3. Food/Entertainment: I eat out everyday for lunch. Yes, I could make my own lunch, but see ironing shirt issue above (I don't like making lunch and don't want to spend the time grocery shopping and preparing). So, I spend about $10 a day on lunch (although to be fair, my firm has a number of free lunch days were you have team meetings, CLEs, etc... so in all actuality, it probably averaged out to about 4 days of buying lunch a year). Weekday dinner - when not eating at the firm on the client, is about $15 for me. Again, I don't cook. Going out to dinner with friends, easily $50-$100 a pop. Going to bars is also expensive. Dating is expensive. NYC if just freaking expensive. People who don't live here just don't understand. Movie tickets $15. Museum tickets $10-$20. Broadway shows $50-$150. I'm not doing this stuff every night, but it adds up. Newspaper subscriptions, etc.
4. Vacations/Travel: I presume that you'll be going on vacations. I used all 4 weeks of vacations at my firm and pretty much every other associate does as well. Vacations are expensive. Skiing vacations $1k-$2k for a week. Trips home at the holidays to see family ($750 - $1.5k) for a week. Getting the picture? Sure, I don't HAVE to spend so much on vacations, but when you're overworked you'll likely want to go somewhere nice.

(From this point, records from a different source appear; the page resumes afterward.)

First-principles data

When an isolated sheet of tungsten telluride in P-6m2, hexagonal (layer number N = 1) is calculated with DFT (r2SCAN), the hole effective mass mh* harmonically averaged over directions is 0.391 m0.
We ran hybrid DFT (HSE06) on Pt substituting for Cu in CuBC4N4 in P-43m (1 in 4) and found that its substitution energy E_sub is 2.4 eV.
When the TiBi2(010) surface in Fddd, orthorhombic (thickness t = 10.1 Å) is calculated with DFT (r2SCAN), the density of states within about 0.2 eV of the Fermi energy is 0.716 states/eV per atom.
When Ir2CuPd in F222, orthorhombic is calculated with mBEEF, the average volume per atom is 13 A^3/atom.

| Crystal | Symmetry | Case | Theory | Remark | Result | experiment |
|---|---|---|---|---|---|---|
| MoC | P6_3/mmc, No. 194 | (10-10) slab, slab thickness = 5.0 Å | rVV10 | doubtful: it includes the strain energy of another functional's geometry | E_surf 2.55 J/m2 | - |
| SrSnP | - | (001) film, about 9 Å thick (on the ordered crystal's own axes), with Pb for the outermost Sn | HSEsol | - | calculated band gap 0.00 eV | - |
| Ge | Ia-3, No. 206 | - | PBE | - | volume 22.6 Å³/atom | Ge (Fd-3m): volume 22.64 Å³/atom (298 K, diffraction) |
| WZ GaAs | - | (10-10) slab, slab thickness = 10.3 Å | revPBE+D3(BJ) | doubtful: it includes the strain energy of another functional's geometry | E_surf 0.85 J/m2 | GaAs (F-43m): surface energy 0.73 J/m² (single crystal, (110) face, indentation bend fracture) |
| ScBS3 | I-4m2, No. 119 | (100) slab, slab thickness = 3.4 Å | PBEsol | - | valence band maximum below the vacuum level 5.69 eV | - |
| Ni3CoSi8 | Pmmm, No. 47 | neutral Ni-on-Si antisite defect (Ni_Si) (next to 4 Ni), periodic cell with 24 atoms | PBE | - | DOS near EF (about ±0.4 eV) 0.296 states/eV per atom | - |
| TaC | P6_3mc, No. 186 | neutral C vacancy (V_C) (site 1 of 2), supercell size: 32 atoms, chemical potential limit: Ta-rich | PBEsol | - | defect formation energy 1.22 eV | - |
| TiZrSr2O6 | P4mm, No. 99 | - | MACE-MPA-0+D3(BJ) (machine-learned potential) | - | volume 13.4 Å³/atom | - |
| In2SeS | P2_1/m, No. 11 | 2D sheet, 1-layer slab | PBE+D3(BJ) | - | ΔHf -0.39 eV/atom | - |
| GeSiO4 | C222_1, No. 20 | (110) slab, slab thickness = 15.0 Å | HSE06@PBE | - | calculated minimum direct band gap 5.992 eV | - |
| VTa2Hf2C5 | R3m, No. 160 | N substitutional on C (N_C) (site 4 of 5), doped with 6.67% nitrogen | PBE | - | DOS near EF (about ±0.4 eV) 0.303 states/eV per atom | - |
| Ge3Si3N8 | Imm2, No. 44 | neutral Si vacancy (V_Si) (6-fold site), 28-atom cell, chemical potentials of the pure elements | LDA | doubtful: the cell, or its vacuum, may be too small for this result | defect formation energy 9.18 eV | - |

5. Other incidentals: wedding gifts, birthday and christmas gifts, etc. Again, when I was in college, I never bought these gifts because everyone knew I didn't have any money. Once you start making $160k, the "I'm poor" line seems to ring a little bit hollow. So you're going to spending money on this, for me, it was probably $1k total.
So yea, 20k discretionary seems like a lot, but here it isn't getting you anything. I have no idea how much I actually spent - probably more like 25-30k. At the end of my first year I paid off about $20k extra in loans and still had about $10k in my checking account. After my second year (I maxed out my 401k that year) I paid down closer to $30k of my loans and still have about $10k in my checking and about $10k in a rainy day savings account. If you ask me, I think I am being pretty aggressive on the early pay down compared to the few other junior associates I've talked to.
Also, salary increases/bonuses. Stub year, I got 5k, 1st year I got 7.5k, 2nd year I got 10k. Also, got 10 k salary bump my second year, 15k more my third year (my current year). This isn't 50-60k pretax, it is 30k pretax, or about 15k after tax. I do have a spring bonus coming of $10k, which I'm using to pay down more debt.
So $40k a year in debt paydown is REALLY, REALLY aggressive. I couldn't have done it. I'm not saying it isn't possible (but I would be skeptical), but in my opinion it isn't realistic. As a third year (likely $205k gross), I think $40 is a likely possibility, but certainly not as a first year making $167.5k.